Exercise details:
Answer these questions about the guide on running docker-based workloads on HPC with GPU:
(a) Under which directory can all the provided container images be checked?
(b) Into which folder is the pulled julia.1.8.2.sif file moved?
(c) In the example, how many GPUs have 1 GPU core and 10gb memory?

Run docker-based workload on HPC with GPU

In this case study, we will walk thru how to convert a docker image into singularity format. How to look up appropriate hardware and finally enqueue a job.

Convert a docker image to Singularity

1. Prepare a container image by converting docker image from docker hub. For furter detail, please check ref. It would be recommended that using container that cuda installed. We provide several container images that cuda already installed and configuated, like nvhpc.22.9-devel-cuda_multi-ubuntu20.04.sif. You can check all the provided images under /pfss/containers/ directory.

singularity pull julia.1.8.2.sif docker://julia:alpine3.16

# move it to the containers folder, then we can run it in the web portal
mkdir -p ~/containers
mv julia.1.8.2.sif ~/containers

2. Prepare sbatch arguments for gpu usage

3.1 First, find the partition page, and then open the nodes tab.

3.2 In this popup, we can find all the gpus and their availability in this cluster. For example, there are 4 gpus with 1 gpu core and 10gb memory, 1 gpu with 3 gpu cores and 40gb memory, 1 gpu with entire a100 capability.

Data shown:
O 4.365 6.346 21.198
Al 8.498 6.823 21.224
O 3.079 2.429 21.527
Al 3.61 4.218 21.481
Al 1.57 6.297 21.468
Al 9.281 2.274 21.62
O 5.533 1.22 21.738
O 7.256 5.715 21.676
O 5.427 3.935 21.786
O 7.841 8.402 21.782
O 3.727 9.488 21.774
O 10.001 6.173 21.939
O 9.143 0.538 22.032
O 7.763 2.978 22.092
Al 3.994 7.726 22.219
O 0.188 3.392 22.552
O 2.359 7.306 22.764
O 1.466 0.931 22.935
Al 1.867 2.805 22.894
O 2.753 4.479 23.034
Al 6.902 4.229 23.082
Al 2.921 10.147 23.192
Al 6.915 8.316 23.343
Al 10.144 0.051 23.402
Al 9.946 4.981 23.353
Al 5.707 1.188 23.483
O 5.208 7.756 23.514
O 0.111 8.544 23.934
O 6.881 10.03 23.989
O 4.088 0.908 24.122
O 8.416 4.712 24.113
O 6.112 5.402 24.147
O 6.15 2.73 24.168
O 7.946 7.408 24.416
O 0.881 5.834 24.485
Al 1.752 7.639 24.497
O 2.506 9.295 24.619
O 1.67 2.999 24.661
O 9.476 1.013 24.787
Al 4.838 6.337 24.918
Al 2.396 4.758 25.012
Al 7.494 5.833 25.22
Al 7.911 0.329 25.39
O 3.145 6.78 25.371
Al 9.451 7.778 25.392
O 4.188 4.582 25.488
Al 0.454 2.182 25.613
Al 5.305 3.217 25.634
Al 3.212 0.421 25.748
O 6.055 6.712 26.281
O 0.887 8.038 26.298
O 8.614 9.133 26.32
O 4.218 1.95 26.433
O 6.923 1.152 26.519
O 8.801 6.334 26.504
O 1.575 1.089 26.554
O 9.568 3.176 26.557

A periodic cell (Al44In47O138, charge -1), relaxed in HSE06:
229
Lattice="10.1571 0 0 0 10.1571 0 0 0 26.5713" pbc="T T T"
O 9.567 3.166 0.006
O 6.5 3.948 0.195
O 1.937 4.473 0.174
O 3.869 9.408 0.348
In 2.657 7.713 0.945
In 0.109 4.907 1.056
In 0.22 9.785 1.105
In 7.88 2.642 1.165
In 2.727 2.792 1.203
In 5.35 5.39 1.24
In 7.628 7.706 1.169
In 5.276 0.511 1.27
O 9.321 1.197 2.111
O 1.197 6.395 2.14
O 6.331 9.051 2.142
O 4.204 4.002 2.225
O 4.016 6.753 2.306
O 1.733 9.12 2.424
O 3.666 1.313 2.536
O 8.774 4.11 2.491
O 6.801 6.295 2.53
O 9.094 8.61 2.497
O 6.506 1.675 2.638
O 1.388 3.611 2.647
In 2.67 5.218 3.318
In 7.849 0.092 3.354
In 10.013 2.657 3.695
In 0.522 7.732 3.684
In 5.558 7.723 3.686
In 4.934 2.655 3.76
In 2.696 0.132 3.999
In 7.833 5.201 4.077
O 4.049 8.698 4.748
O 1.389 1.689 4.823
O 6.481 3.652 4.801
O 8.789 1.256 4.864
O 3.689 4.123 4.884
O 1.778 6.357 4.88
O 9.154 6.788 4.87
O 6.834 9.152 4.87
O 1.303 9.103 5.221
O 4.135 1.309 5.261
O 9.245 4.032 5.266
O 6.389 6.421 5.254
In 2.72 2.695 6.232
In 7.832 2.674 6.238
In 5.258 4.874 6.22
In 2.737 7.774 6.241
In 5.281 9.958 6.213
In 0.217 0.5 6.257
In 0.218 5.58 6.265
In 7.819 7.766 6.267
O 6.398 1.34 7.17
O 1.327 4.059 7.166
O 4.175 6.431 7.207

==

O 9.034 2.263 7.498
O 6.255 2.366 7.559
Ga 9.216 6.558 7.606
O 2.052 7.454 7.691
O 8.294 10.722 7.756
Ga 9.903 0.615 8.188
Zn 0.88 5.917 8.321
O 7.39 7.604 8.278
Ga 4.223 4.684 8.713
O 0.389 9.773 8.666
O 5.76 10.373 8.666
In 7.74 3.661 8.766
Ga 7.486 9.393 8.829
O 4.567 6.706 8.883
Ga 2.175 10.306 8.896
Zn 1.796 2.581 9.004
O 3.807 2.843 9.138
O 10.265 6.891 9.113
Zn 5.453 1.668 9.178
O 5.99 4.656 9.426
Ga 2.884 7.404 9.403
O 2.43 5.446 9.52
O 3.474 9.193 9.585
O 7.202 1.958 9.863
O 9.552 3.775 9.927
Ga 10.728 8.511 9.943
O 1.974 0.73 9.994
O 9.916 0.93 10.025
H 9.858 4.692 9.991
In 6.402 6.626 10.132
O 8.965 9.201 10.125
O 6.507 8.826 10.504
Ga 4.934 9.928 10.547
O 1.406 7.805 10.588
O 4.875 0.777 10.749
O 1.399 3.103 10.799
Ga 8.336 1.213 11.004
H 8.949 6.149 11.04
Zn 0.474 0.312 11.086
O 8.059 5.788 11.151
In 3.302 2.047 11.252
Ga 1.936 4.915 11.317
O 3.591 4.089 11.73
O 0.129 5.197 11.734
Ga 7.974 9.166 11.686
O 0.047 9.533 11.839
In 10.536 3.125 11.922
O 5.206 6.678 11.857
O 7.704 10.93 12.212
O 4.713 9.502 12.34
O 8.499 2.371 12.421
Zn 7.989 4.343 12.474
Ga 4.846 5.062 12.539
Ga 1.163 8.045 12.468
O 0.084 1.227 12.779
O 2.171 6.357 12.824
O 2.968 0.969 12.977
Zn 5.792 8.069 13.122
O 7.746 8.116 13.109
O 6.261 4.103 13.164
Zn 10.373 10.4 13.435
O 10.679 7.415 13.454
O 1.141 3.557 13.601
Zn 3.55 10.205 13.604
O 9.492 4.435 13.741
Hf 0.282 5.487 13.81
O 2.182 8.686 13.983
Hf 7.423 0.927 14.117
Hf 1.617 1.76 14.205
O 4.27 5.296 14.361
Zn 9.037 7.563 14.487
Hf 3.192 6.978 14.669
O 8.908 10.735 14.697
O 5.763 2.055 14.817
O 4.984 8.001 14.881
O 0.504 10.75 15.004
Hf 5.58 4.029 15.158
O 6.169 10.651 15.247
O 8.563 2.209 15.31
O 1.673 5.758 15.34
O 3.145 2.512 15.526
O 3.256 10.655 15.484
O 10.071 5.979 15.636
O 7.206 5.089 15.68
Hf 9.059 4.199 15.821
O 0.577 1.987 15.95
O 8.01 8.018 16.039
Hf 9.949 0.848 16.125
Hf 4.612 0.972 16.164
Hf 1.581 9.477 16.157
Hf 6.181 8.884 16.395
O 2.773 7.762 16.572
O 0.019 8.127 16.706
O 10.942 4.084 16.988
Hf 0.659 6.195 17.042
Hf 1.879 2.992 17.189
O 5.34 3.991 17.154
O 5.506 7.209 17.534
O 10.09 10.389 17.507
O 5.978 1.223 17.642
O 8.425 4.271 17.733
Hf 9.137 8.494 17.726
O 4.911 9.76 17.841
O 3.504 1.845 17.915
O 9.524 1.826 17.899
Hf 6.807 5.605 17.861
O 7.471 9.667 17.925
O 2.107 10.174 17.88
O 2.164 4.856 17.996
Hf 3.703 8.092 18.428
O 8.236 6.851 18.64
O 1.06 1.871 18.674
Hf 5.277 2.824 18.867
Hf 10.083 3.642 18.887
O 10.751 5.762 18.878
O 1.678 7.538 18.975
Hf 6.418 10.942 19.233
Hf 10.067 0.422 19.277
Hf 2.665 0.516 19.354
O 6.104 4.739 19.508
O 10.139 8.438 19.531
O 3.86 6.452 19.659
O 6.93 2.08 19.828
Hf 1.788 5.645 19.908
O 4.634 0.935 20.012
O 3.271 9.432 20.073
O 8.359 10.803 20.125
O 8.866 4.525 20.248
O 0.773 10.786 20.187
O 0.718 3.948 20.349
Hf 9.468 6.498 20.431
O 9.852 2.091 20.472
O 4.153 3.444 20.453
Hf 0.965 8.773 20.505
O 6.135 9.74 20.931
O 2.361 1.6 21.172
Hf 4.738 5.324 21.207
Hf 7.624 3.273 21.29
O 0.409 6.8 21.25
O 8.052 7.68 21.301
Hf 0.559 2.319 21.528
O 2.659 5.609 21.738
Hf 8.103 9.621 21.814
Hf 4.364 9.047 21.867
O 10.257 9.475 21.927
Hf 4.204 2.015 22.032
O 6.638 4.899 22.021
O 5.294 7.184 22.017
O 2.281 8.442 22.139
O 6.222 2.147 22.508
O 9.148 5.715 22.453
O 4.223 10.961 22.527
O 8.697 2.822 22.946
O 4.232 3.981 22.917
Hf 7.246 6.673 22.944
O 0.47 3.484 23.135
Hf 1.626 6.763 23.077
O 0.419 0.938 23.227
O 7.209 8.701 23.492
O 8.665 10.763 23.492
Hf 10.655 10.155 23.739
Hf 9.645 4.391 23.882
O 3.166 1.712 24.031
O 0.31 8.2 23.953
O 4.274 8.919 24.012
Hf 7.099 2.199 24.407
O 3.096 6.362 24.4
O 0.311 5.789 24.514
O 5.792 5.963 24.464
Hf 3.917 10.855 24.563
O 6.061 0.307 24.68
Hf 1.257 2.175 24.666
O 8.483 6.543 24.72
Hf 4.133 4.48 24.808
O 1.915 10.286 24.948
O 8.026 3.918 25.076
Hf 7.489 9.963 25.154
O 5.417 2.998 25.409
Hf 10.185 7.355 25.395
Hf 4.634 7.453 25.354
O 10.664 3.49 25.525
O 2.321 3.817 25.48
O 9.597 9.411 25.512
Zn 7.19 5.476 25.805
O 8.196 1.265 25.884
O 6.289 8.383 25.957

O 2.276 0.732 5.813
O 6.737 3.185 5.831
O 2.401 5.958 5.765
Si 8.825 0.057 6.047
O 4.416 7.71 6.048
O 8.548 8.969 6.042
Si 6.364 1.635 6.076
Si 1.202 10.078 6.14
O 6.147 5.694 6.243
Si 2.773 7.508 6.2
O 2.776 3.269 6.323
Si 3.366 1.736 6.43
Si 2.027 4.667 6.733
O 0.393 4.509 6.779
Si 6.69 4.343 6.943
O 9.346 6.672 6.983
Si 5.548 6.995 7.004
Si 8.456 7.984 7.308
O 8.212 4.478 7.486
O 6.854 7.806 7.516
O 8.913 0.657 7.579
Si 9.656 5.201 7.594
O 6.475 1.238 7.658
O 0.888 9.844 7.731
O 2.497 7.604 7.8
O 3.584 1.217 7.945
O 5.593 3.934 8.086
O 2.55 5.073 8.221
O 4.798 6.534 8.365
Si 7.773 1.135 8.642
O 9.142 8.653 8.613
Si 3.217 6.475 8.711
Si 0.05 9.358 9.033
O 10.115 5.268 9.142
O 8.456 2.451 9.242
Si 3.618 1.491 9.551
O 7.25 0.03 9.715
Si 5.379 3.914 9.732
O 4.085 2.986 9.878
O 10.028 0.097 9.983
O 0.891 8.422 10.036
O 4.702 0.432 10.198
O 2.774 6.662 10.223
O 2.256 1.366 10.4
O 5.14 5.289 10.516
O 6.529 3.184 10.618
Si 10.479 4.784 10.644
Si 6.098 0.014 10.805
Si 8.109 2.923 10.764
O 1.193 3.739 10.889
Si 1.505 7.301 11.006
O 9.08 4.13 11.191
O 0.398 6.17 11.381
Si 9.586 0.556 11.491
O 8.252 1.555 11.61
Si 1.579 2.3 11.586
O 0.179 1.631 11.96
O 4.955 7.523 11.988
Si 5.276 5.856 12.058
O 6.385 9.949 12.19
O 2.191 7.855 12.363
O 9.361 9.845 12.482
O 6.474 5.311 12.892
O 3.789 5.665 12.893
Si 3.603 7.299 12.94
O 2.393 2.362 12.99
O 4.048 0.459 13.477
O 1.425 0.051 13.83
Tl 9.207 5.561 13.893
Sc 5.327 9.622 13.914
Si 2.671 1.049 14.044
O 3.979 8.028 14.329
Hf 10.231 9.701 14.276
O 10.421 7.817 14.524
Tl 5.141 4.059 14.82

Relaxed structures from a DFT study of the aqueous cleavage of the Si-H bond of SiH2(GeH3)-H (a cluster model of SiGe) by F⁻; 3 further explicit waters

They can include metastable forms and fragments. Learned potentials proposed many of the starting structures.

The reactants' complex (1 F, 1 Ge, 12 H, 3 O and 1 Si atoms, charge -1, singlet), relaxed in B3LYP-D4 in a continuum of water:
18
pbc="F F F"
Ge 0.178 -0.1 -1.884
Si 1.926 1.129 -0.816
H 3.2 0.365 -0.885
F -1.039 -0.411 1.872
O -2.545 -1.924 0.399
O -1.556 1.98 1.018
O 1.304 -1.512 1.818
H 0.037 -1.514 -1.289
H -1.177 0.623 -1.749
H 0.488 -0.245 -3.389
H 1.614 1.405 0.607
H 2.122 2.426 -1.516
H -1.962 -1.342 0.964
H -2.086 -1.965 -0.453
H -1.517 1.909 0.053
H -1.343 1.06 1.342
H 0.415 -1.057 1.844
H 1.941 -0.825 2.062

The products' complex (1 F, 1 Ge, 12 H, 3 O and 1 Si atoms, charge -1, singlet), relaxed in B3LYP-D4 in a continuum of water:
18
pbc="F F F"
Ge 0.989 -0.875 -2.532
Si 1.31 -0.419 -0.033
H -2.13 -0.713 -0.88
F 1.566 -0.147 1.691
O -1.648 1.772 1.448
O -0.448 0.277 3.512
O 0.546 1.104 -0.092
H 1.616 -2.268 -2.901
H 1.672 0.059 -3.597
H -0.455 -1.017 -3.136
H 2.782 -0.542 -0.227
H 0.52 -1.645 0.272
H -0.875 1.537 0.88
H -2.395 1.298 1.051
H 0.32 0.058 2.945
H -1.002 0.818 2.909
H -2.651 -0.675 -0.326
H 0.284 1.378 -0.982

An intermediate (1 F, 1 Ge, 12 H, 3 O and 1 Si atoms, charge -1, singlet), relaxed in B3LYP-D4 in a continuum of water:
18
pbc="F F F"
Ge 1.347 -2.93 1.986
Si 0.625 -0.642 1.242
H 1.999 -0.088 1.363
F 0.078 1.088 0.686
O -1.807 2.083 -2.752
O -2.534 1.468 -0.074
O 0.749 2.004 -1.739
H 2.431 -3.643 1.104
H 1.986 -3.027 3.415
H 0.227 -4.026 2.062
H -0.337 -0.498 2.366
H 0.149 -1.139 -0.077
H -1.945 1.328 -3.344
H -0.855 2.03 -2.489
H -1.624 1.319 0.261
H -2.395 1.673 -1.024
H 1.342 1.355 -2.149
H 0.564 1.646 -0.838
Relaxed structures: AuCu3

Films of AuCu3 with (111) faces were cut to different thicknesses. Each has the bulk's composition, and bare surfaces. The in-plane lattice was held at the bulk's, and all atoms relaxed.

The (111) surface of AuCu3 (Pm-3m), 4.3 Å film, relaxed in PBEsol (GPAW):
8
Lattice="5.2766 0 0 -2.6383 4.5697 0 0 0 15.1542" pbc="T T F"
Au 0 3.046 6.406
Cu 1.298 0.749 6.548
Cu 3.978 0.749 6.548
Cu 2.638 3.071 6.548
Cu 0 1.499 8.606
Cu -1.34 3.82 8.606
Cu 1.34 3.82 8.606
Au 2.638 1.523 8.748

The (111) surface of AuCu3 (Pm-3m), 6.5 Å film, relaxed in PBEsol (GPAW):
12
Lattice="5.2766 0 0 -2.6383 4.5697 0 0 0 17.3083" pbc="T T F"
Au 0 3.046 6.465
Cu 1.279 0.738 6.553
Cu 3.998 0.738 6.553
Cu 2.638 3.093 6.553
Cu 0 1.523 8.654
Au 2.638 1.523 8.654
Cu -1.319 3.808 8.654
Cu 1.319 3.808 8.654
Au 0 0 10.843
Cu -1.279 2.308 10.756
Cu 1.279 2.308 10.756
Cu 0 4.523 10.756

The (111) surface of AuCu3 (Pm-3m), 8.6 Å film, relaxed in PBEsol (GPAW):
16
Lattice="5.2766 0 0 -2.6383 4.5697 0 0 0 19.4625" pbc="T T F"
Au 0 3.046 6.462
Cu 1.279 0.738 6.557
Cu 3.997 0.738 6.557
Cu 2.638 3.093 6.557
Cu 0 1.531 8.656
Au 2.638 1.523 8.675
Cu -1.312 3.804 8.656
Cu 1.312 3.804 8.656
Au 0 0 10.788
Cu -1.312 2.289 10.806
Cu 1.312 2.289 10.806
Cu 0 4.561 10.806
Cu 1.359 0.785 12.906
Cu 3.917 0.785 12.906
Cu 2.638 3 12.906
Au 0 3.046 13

Exercise response:
(a) /pfss/containers/
(b) ~/containers
(c) 4